Hacker News new | ask | show | jobs
by gcoakes 1098 days ago
I'm excited about them making it faster to produce. I finished the most recently published audiobook in a series this weekend. The author posts unpublished chapters to a site called Royal Road. I listen to books while running and driving, so it's a non-starter to visually read them. It would be nice to have that pipeline accelerated.

Now, I just want to talk about my little weekend project... I spent a couple of hours scraping Royal Road and trying to get TTS working. Eventually, I settled on:

1. `wget --recursive` filtering only the chapters 2. A python script to strip extraneous html like advertisements and the headers. 3. Pipe into pandoc emitting plain text. 4. Copy it to my phone for TTS: https://f-droid.org/packages/com.danefinlay.ttsutil/

I really wanted to use all local tools, but I just couldn't get any of the Linux tools to sound as good or work as fast as Google TTS services. Also, the TTS paid services I found were just too expensive to justify (20hr book for ~$70).

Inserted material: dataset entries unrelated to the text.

DFT results

r2SCAN+rVV10 shifted to the HSE06 gap predicts that HgAg2Cs2Cl6 [R-3m] has a refractive index at long wavelengths of 1.87, an electronic permittivity of 3.48, a refractive index at 589 nm of 1.95, a birefringence at long wavelengths of 0.057, a birefringence at 589 nm of 0.100 and an onset of direct absorption at 1 per μm of 2.53 eV. r2SCAN+rVV10 shifted to the HSE06 gap gives C10H19Cl2N5O2 [P2_1] a refractive index at long wavelengths of 1.63, an electronic permittivity of 2.67, a refractive index at 589 nm of 1.65, a birefringence at long wavelengths of 0.059, a birefringence at 589 nm of 0.061 and a Abbe number of 44. r2SCAN shifted to the HSE06 gap gives strontium peroxide (SrO2) [C2/c] a refractive index at long wavelengths of 1.73, an electronic permittivity of 2.98, a refractive index at 589 nm of 1.74, a birefringence at long wavelengths of 0.155, a birefringence at 589 nm of 0.162 and a Abbe number of 53. r2SCAN+rVV10 shifted to the HSE06 gap predicts that BP4S3Br3 [P2_1/m] has a refractive index at long wavelengths of 2.22, an electronic permittivity of 4.91, a refractive index at 589 nm of 2.31, a birefringence at long wavelengths of 0.155, a birefringence at 589 nm of 0.184 and a Abbe number of 18. r2SCAN shifted to the HSE06 gap gives CeBa2Li2S5 [C2/m] a refractive index at long wavelengths of 2.26, an electronic permittivity of 5.11, a refractive index at 589 nm of 2.44, a birefringence at long wavelengths of 0.175, a birefringence at 589 nm of 0.241 and an onset of direct absorption at 1 per μm of 2.50 eV. r2SCAN shifted to the HSE06 gap predicts that IrHgRbF6 [P312] has a refractive index at long wavelengths of 1.73, an electronic permittivity of 3.01, a refractive index at 589 nm of 2.00, a birefringence at long wavelengths of 0.296, a birefringence at 589 nm of 0.636 and an onset of direct absorption at 1 per μm of 2.30 eV. r2SCAN shifted to the HSE06 gap gives IrSnTe [P2_1/c] a refractive index at long wavelengths of 4.22, an electronic permittivity of 17.8, a refractive index at 589 nm of 4.69, a birefringence at long wavelengths of 0.320, a birefringence at 589 nm of 0.503 and an onset of direct absorption at 1 per μm of 1.26 eV. r2SCAN+U shifted to the HSE06 gap predicts that BiMnO5P [P-1] has a refractive index at long wavelengths of 1.93, an electronic permittivity of 3.73, a refractive index at 589 nm of 1.97, a birefringence at long wavelengths of 0.064, a birefringence at 589 nm of 0.071 and a Abbe number of 31. Experimentally, KI (Fm-3m) has a refractive index of 1.6664 (at 589 nm, 293 K). Experimentally, KI (NaCl structure, Fm-3m) has an electronic permittivity of 2.69 (square of refractive index). r2SCAN+rVV10 shifted to the HSE06 gap gives potassium iodide (KI) [Pm-3m] a refractive index at long wavelengths of 1.82, an electronic permittivity of 3.32, a refractive index at 589 nm of 1.87, a Abbe number of 27, an onset of direct absorption at 1 per μm of 4.97 eV and a theoretical onset above band gap of 0.55 eV. r2SCAN+U shifted to the HSE06 gap gives Cr3Sr2O8 [P-1] a refractive index at long wavelengths of 2.26, an electronic permittivity of 5.10, a refractive index at 589 nm of 2.66, a birefringence at long wavelengths of 0.434, a birefringence at 589 nm of 1.056 and an onset of direct absorption at 1 per μm of 2.13 eV. r2SCAN shifted to the HSE06 gap predicts that OsPm2LiO6 [P2_1/c] has a refractive index at long wavelengths of 2.21, an electronic permittivity of 4.87, a refractive index at 589 nm of 2.32, a birefringence at long wavelengths of 0.090, a birefringence at 589 nm of 0.143 and an onset of direct absorption at 1 per μm of 2.70 eV. r2SCAN shifted to the HSE06 gap predicts that SrBr2·2H2O [C2/c] has a refractive index at long wavelengths of 1.73, an electronic permittivity of 3.00, a refractive index at 589 nm of 1.76, a birefringence at long wavelengths of 0.056, a birefringence at 589 nm of 0.058 and a Abbe number of 39. r2SCAN shifted to the HSE06 gap + SOC gives YLaO2I2 [P4mm] a refractive index at long wavelengths of 2.10, an electronic permittivity of 4.41, a refractive index at 589 nm of 2.16, a birefringence at long wavelengths of 0.096, a birefringence at 589 nm of 0.107 and a Abbe number of 27. r2SCAN shifted to the HSE06 gap gives BaNbP2O8 [C2/m] a refractive index at long wavelengths of 1.73, an electronic permittivity of 3.00, a refractive index at 589 nm of 1.77, a birefringence at long wavelengths of 0.058, a birefringence at 589 nm of 0.067 and an onset of direct absorption at 1 per μm of 2.91 eV. r2SCAN shifted to the HSE06 gap gives RbK3Os2O6 [P-3] a refractive index at long wavelengths of 1.73, an electronic permittivity of 2.99, a refractive index at 589 nm of 1.77, a birefringence at long wavelengths of 0.103, a birefringence at 589 nm of 0.104 and a Abbe number of 27. r2SCAN shifted to the HSE06 gap gives ordered Mg0.125Zn0.875Se [F-43m] a refractive index at long wavelengths of 2.41, an electronic permittivity of 5.82, a refractive index at 589 nm of 2.57, an onset of direct absorption at 1 per μm of 2.51 eV, a theoretical onset above band gap of 0.02 eV and an onset of direct absorption at 10 per μm of 3.72 eV.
Computed values

DFT (PBEsol) predicts that silicon-site chlorine (ClSi) in cubic barium disilicide (P4332) (substituted fraction x = 1/32) has a calculated HOMO-LUMO energy gap ΔE_HL of 0.000 eV.
DFT-LDA predicts that nitrogen-site sulfur (SN) in hexagonal Zr3InN2 (P63/mmc) (substituted fraction x = 1/12) (remark: doubtful: it includes the strain energy of another functional's geometry) has a ΔE_sub of 1.9 eV.
DFT-LDA predicts that the neutral palladium vacancy (VPd) (site 1 of 4) in tetragonal Pd9CuIn2 (P4/mmm) (24-atom supercell) has a N(E) within ~0.4 eV of E_F of 0.822 states/eV per atom.
BEEF-vdW predicts that tetragonal Cu3In (100) (I4/mmm) (9.5 Å thin film) has a N(E) within ~0.2 eV of E_F of 0.351 states/eV per atom.
HSE06 hybrid DFT predicts that a neutral Ge-on-Se antisite in PtGeS2Se (C2/m) (30-atom cell, from the pure elements) (remark: doubtful: it includes the strain energy of another functional's geometry) has a defect formation energy of 1.8 eV.
HSE06 hybrid DFT gives trigonal La9In3O2 (P-3m1) a N(E) within ~0.4 eV of E_F of 0.669 states/eV per atom.
r²SCAN+SOC predicts that copper-site lithium (LiCu) (site 1 of 2) in tetragonal AuCu3 (I4/mmm) (substituted fraction x = 1/24) (remark: doubtful: it includes the strain energy of another functional's geometry) has a ΔE_sub of -0.6 eV.
HSE06 hybrid DFT predicts that the (110) surface of Y2TeSe (P4mm) (5.8 Å film) (remark: doubtful: it includes the strain energy of another functional's geometry) has a γ_surf of 0.3 J m⁻².
DFT (PBEsol) predicts that the (100) surface of Ca2Rh2Zn (C2/c) (14.1 Å film) has a γ_surf of 1.2 J m⁻².
HISS predicts that hexagonal MgGa2 (0001) (P63/mmc) (6.8 Å thin film) (remark: doubtful: it includes the strain energy of another functional's geometry) has a γ_surf of 1.5 J m⁻².
SG4 gives hexagonal CaAuSb (10-10) (P63mc) (16.1 Å thin film) (remark: doubtful: it includes the strain energy of another functional's geometry) a γ_surf of 0.9 J m⁻².
r²SCAN+rVV10 gives orthorhombic ScGeTe4 (Cmc21) a volume per atom of 30 A^3/atom.
r²SCAN-L gives monoclinic Au3Ag4 (001) (C2/m) (12.5 Å thin film) (remark: doubtful) a N(E) within ~0.2 eV of E_F of 0.251 states/eV per atom.
DFT (PBEsol) gives neutral nitrogen in an interstitial position (N_i) in tetragonal YPdAl5 (P4/mmm) (28-atom supercell) a N(E) within ~0.4 eV of E_F of 0.298 states/eV per atom.
r2SCAN meta-GGA gives trigonal Mg3Y3IrZn2 (P31m) a N(E) within ~0.4 eV of E_F of 0.901 states/eV per atom.
SCAN+rVV10 predicts that tetragonal Sc8Ta (I4/mmm) has a N(E) within ~0.4 eV of E_F of 1.423 states/eV per atom.
r²SCAN+D3(BJ) predicts that orthorhombic ZrOTe (Cmc21) has a unit-cell parameter a of 3.638 Å, a unit cell dimension b of 6.307 Å, a lattice parameter c of 10.23 Å, a crystallographic density D_x of 6.644 g cm⁻³, a mean distance to the closest neighbouring atom of 2.407 Å and a mean bond length at the Te site for 16-fold coordination of 3.348 Å.
r2SCAN meta-GGA gives trigonal In2Sn7 (10-10) (P-31m) (14.8 Å thin film) a γ_surf of 0.3 J m⁻².
r²SCAN+D3(BJ) predicts that the neutral selenium vacancy (VSe) (site 4 of 7) in trigonal ordered HfS0.25Se1.75 (P3m1) (36-atom supercell) has an average outward relaxation of the first-neighbor shell around the defect of 0.336 Å and a largest displacement magnitude among host-lattice atoms of 0.358 Å.
rev-vdW-DF2 gives the neutral tin vacancy (VSn) in rhombohedral Pb2SnBr6 (R-3m) (vs. pure elements, 36 atoms/cell) (remark: doubtful: it includes the strain energy of another functional's geometry) a defect formation energy of 2.2 eV.
r2SCAN meta-GGA gives neutral hydrogen in an interstitial position (H_i) in orthorhombic La3SbO7 (Cmcm) (vs. pure elements, 44 atoms/cell) (remark: doubtful: the cell isn't fully relaxed) a defect formation energy of 1.7 eV.
HSE06 hybrid DFT gives a neutral zinc-on-tin antisite defect (ZnSn) in monoclinic ZnSnSi2O7 (C2/c) (vs. pure elements, 44 atoms/cell) (remark: doubtful: it includes the strain energy of another functional's geometry) a defect formation energy of 5.8 eV.
r²SCAN+SOC predicts that tetragonal Zr2NbRh (110) (P4/mmm) (4.7 Å thin film) has a N(E) within ~0.2 eV of E_F of 1.112 states/eV per atom.
r2SCAN meta-GGA gives In substituting for Hg in Ag2HgSnSSe3 (Cm) (1 in 4) a ΔE_sub of -0.6 eV.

Calculated properties

formula  symmetry  system  functional  remark  result  expt.
YCa2CP  P4/mmm, no. 123  -  r2SCAN  -  density of states within about 0.2 eV of the Fermi level 0.113 states/eV per atom  -
MoTi  R-3m, no. 166  at a pressure of 6 GPa  PBE  -  density of states within about 0.2 eV of the Fermi level 1.182 states/eV per atom; mean Fermi velocity 4.345 10⁵ m/s  -
L12 Fe3Ga  Pm-3m  -1.6% uniaxial strain along [001]  LAK  -  density of states within about 0.2 eV of the Fermi level 0.471 states/eV per atom; mean Fermi velocity 4.159 10⁵ m/s; spin polarisation near the Fermi level -25.39 %; largest spin moment on one atom 2.699 μB  unstrained Fe3Ga (Fm-3m): ordered moment 1.7 μB (for Fe)
Co3NiSi4  R3  -  r2SCAN+rVV10  -  density of states within about 0.2 eV of the Fermi level 0.374 states/eV per atom  -
bcc potassium  -  -  BLYP  -  density of states within about 0.2 eV of the Fermi level 0.684 states/eV per atom; mean Fermi velocity 8.765 10⁵ m/s; Poisson's ratio (Hill average) 0.336  Poisson's ratio 0.35 (bcc)
bct Sn  I4/mmm  started as I4/mmm  LDA  -  density of states within about 0.2 eV of the Fermi level 0.519 states/eV per atom; mean Fermi velocity 15.88 10⁵ m/s; shear modulus (Hill average) 12.16 GPa; Young's modulus (Hill average) 34.04 GPa; energy relative to the β-tin structure 67.84 meV/atom; Poisson's ratio (Hill average) 0.400  Sn (I41/amd): shear modulus 18.4 GPa (cast), Young's modulus 55 GPa (298 K), Poisson's ratio 0.33 (293 K, annealed)
In4NPAs2  R3m  -  LAK  -  density of states within about 0.2 eV of the Fermi level 0.076 states/eV per atom  -
MoGeNi  I4mm, no. 107  at the lattice parameters of MoGeSi  PBEsol  -  density of states within about 0.2 eV of the Fermi level 1.086 states/eV per atom; mean Fermi velocity 2.872 10⁵ m/s  -
TiMo2Si6  C222  -  LDA  -  density of states within about 0.2 eV of the Fermi level 0.387 states/eV per atom  -
ZrHf  P-6m2, no. 187  -  PBE  -  density of states within about 0.2 eV of the Fermi level 0.891 states/eV per atom; mean Fermi velocity 3.326 10⁵ m/s  -
AgSbPCl  Amm2, no. 38  -  r2SCAN+rVV10  -  density of states within about 0.2 eV of the Fermi level 0.184 states/eV per atom  -
FeMnW2  P4/mmm, no. 123  -  LAK  -  density of states within about 0.2 eV of the Fermi level 0.597 states/eV per atom; spin polarisation near the Fermi level 52.66 %; largest spin moment on one atom 2.748 μB  -
V3GeN  Cmcm, no. 63  -  PBEsol  -  density of states within about 0.2 eV of the Fermi level 0.764 states/eV per atom  -
Cu3Au-type Rh3Hf  -  -  LDA  -  density of states within about 0.2 eV of the Fermi level 0.863 states/eV per atom; mean Fermi velocity 4.393 10⁵ m/s  -
AlB2P2As  P3m1, no. 156  (10-10) plane strained biaxially by +3%  r2SCAN  -  density of states within about 0.2 eV of the Fermi level 0.115 states/eV per atom; energy relative to the unstrained cell 22.91 meV/atom; mean in-plane stress, positive in tension 7.808 GPa  -
TaMoN2  P4/mmm  -  LDA  doubtful  density of states within about 0.2 eV of the Fermi level 0.548 states/eV per atom; mean Fermi velocity 6.157 10⁵ m/s  -
SnSi2CGe2  P3m1  -  rev-vdW-DF2  -  density of states within about 0.2 eV of the Fermi level 0.271 states/eV per atom  -
Ge3C  P-4m2, no. 115  (110) plane strained biaxially by +1.2%  PBE  -  density of states within about 0.2 eV of the Fermi level 0.078 states/eV per atom  -
GeSSe  P3m1  -  PBE+D3(BJ)  -  density of states within about 0.2 eV of the Fermi level 0.182 states/eV per atom; shear modulus (Hill average) 22.10 GPa; Young's modulus (Hill average) 55.98 GPa; elastic constant C11 127.5 GPa; elastic constant C12 46.29 GPa; elastic constant C13 15.12 GPa  -
delta-tungsten mononitride  P-6m2, no. 187  -0.8% [1-100] uniaxial strain  AM05  -  density of states within about 0.2 eV of the Fermi level 0.514 states/eV per atom; mean Fermi velocity 7.065 10⁵ m/s  -
ThCr2Si2-type Pd2SrSb2  -  -  r2SCAN  -  density of states within about 0.2 eV of the Fermi level 0.364 states/eV per atom  -
Sn2Zn3Pt3  Pmm2, no. 25  -1% [100] uniaxial strain  PBEsol  -  density of states within about 0.2 eV of the Fermi level 0.309 states/eV per atom; energy relative to the unstrained cell 0.230 meV/atom; uniaxial stress, positive in tension -0.450 GPa  -
MgCrPBr  Pmm2  +4.5% shear strain between [010] and [001]  revPBE  -  density of states within about 0.2 eV of the Fermi level 0.405 states/eV per atom; mean Fermi velocity 2.741 10⁵ m/s; spin polarisation near the Fermi level 100 %; largest spin moment on one atom 3.334 μB  -
TiNiSi4  Amm2  at 4 GPa  PBEsol  -  density of states within about 0.2 eV of the Fermi level 0.557 states/eV per atom  -
Mo6TaTi  P4/mmm, no. 123  -  PBE  -  density of states within about 0.2 eV of the Fermi level 0.584 states/eV per atom  -
Ni2SbBr  P-6m2, no. 187  at a pressure of 10 GPa  r2SCAN  -  density of states within about 0.2 eV of the Fermi level 0.436 states/eV per atom; mean Fermi velocity 5.029 10⁵ m/s  -
WSiC2  P63mc, no. 186  -4.5% [0001] uniaxial strain  PBEsol  -  density of states within about 0.2 eV of the Fermi level 0.474 states/eV per atom  -
GeSi3C3Sn  R3m, no. 160  uniaxially strained by +1% along [1-100], zero transverse strain  PBEsol  -  density of states within about 0.2 eV of the Fermi level 0.138 states/eV per atom; energy relative to the unstrained cell 1.138 meV/atom; uniaxial stress, positive in tension 2.659 GPa  -
Pt3TeSe5  P3m1  -  MS2  doubtful: the average over energy may be far from the value at the Fermi level itself, and can even change the other way  density of states within about 0.2 eV of the Fermi level 0.238 states/eV per atom  -
Mo3NbTaTi  Cmm2, no. 35  -  PBEsol  -  density of states within about 0.2 eV of the Fermi level 0.968 states/eV per atom  -
PbCa2BaSe  P4/mmm, no. 123  -  WC  -  density of states within about 0.2 eV of the Fermi level 0.187 states/eV per atom; shear modulus (Hill average) 18.45 GPa; Young's modulus (Hill average) 46.72 GPa; elastic constant C11 81.19 GPa; elastic constant C12 13.91 GPa; elastic constant C13 5.94 GPa  -
ReSnS4  -  two-dimensional structure  r2SCAN  -  density of states within about 0.2 eV of the Fermi level 0.141 states/eV per atom  -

I'm more than happy to additionally purchase the audiobook when it is published. I just don't want to wait.

2 comments

Just FYI since you ended up using an external tts anyway -

https://beta.elevenlabs.io/speech-synthesis

is vastly better, especially for fiction.

Also worth trying is: https://speechify.com/

Yeah, it isn’t so much that I want publishers to have a cheaper way of making an audiobook that avoids the (apparently minimal) cost of employing a voice actor.

I don’t want to wait for the publisher to decide they want to do an audiobook.